The Hinduja Group, which has merged its cable and HITS business for synergy, intends to digitise about 10-15 million homes. HITS will benefit the 60,000 cable operators who have built their business over the last 25 years
Archit Ambekar | Mumbai | September 27, 2016
Digitisation of television services has been going on for a couple of years in India. Broadcasters, direct-to-home players, multi-system operators and other related businesses, including distribution, have been constantly working towards digitisation since the first phase.
According to reports, about 110 million homes have been digitised to date. The next deadline is December 31, 2016, by when the government intends to digitise about 60 million homes. Players feel the deadline is too short to meet the government’s expectations and are likely to request for an extension.
Amidst all this, Hinduja Ventures is gearing up for phase IV of digitisation. It has upped its backend with a technology that will help cable operators in the digitisation process. Ashok Mansukhani, Director, Hinduja Ventures, told BestMediaInfo.com how the group was preparing for the next phase of digitisation.
The Hinduja group recently merged its cable television business with its head-end in the sky (HITS) business. Mansukhani said hearings on the merger have just started in the High Court. “It will take some statutory time. We have also written to the Ministry of Information and Broadcasting. The merger will take place only after the High Court and the government approves it. The target date we have requested is October 1, 2016. Normally this process takes three to four months,” he said.
Both the companies are in the digital space. The merger is a move to bring synergy between IMCL, which has been a cable player from 1995, and Grant Investrade Limited (GIL), which started the HITS service in the end of 2015. Grant uses state-of-the-art MPEG4 technology and is able to offer 500 channels. IMCL being a legacy player has a limited capacity of channels and uses MPEG2 technology. By bringing them on a common platform, one major distribution agency will be able to offer whichever service an operator or customer wants.
Asked how the group is preparing for phase IV of digitisation, Mansukhani said, “We are completely prepared. We have installed 700 cable operators’ equipment, COPEs as they are called. The only thing is we actually need to know is that if phase IV will actually launch on December 31 this year.”
There are about 110 million digitised homes in India and Hinduja Ventures is eyeing 10-15 million homes. Between IMCL and GIL, the group has about 3.5 million homes.
On FDI, Mansukhani said, “If there is certitude on the digital part, both for the balance of phase III and phase IV and there is a balance regulation, which is equally favourable for the broadcaster and the MSO, then FDI will come in.”

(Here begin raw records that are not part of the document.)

Simulation summary

PBE+D3 run on aluminium nitride finished: elastic constant C33 = 357 GPa, elastic constant C44 = 113 GPa, elastic constant C66 = 123 GPa; vs lab value: C33 = 389 GPa (wurtzite, 298 K), C44 = 118 GPa (hexagonal, single crystal, 298 K), C66 = 135 GPa (wurtzite, 300 K, obtained as (C11-C12)/2)
PBE0 run on dodecacalcium hepta-aluminate (No. 82) (remark: the highest of several in any direction) finished: LO phonon at Γ = 935 cm⁻¹
r2SCAN0 run on lorándite AsS2Tl finished: computed least direct gap = 3.35 eV; vs lab value: band gap = 2.25 eV (lorandite, single crystal, polarized optical spectroscopy)
HSE06 run on CsCuZrS3 (Cmcm) finished: formation energy = -1.45 eV per atom
HSEsol run on lanthanum copper oxysulfide (No. 129) finished: computed least direct gap = 2.84 eV; vs lab value: band gap = 3.1 eV
SCAN run on pyrophanite (manganese metatitanate) (No. 148) finished: computed band gap = 1.88 eV
r2SCAN+D3 run on Ga2GeS6Sn (No. 43) finished: formation energy = -0.59 eV per atom
PBE+D3 run on B2 HfCo (Pm-3m) finished: formation energy = -0.39 eV per atom; vs lab value: formation enthalpy = -95 kJ/mol (experimental value quoted from Guo and Kleppa)
B3LYP run on iron(III) selenite (No. 176) finished: computed least direct gap = 3.68 eV
GGA-PBE run on AgIO3 (Pca21) finished: formation energy = -0.27 eV per atom; vs lab value: formation enthalpy = -42.02 kcal/mol (298 K)
HSEsol run on KBaB5O9 (P21/c) finished: computed least direct gap = 6.78 eV
r2SCANh run on delafossite CuInO2 (R-3m) finished: lattice constant a = 3.297 Å, lattice constant c = 17.292 Å; vs lab value: a = 3.29, c = 17.39 Å (3-layer polytype, powder)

DFT results

Task: estimate the G0W0@HSE06 result for Rb3S2F in P6_3/m, #176.
Answer: minimum direct energy gap Eg from HSE06-based G₀W₀ 4.91 eV and smallest vertical gap relative to the band gap Eg, both from HSE06-based G₀W₀ 0.34 eV

Q: What does G0W0@HSE06 give for Na4CdOF4 in I4/mmm, #139?
A: The minimum direct energy gap Eg from HSE06-based G₀W₀ is 4.11 eV and the smallest vertical gap relative to the band gap Eg, both from HSE06-based G₀W₀ is 1.73 eV.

When asked about amending licence conditions of MSOs, HITS and DTH operators, to enable infrastructure sharing among different distribution platform operators as per a consultation paper by TRAI, Mansukhani said, “This has been our request. The white label service is meant for those operators who were analogue operators in the past, who have taken digital licenses in phase II or III or IV or even in phase I and who don’t wish to engage in putting up a head-end, doing broadcast negotiations, doing quality of service, having a 24-hour call centre. If they only want a neutral facility provider, provide them with the signals, we are willing to provide it through the HITS platform and white label service. All broadcasters are on board except one, who has a competing interest whether in DTH or in cable or in broadcasting. Once this sharing happens, then it would actually help the industry.”
Mansukhani elaborated on the problems that the industry was facing. “It is because the regulations that have been in place in India from 2004 onwards are still rated heavily in favour of broadcasters. In view of a series of discussions, TRAI is working on a set of series of solutions for interconnecting these contracts, tariffs and quality of service and customer service norms. We expect these to come by the end of September or early October.”
There are about seven DTH players, 60,000 operators, 6,000 ICOs and about 1,000 MSOs. Cable subscription constitutes about 65 per cent and DTH about 35 per cent. The 60,000 cable operators have built their business over the last 25 years. If there is only DTH, then they would have a problem with their livelihood. HITS is meant for them. Mansukhani said, “The idea was if you are a HITS operator or customer, you can either become a franchisee which means I will give you full service, or you become my business partner where you take the license from the government and the backend services from me.”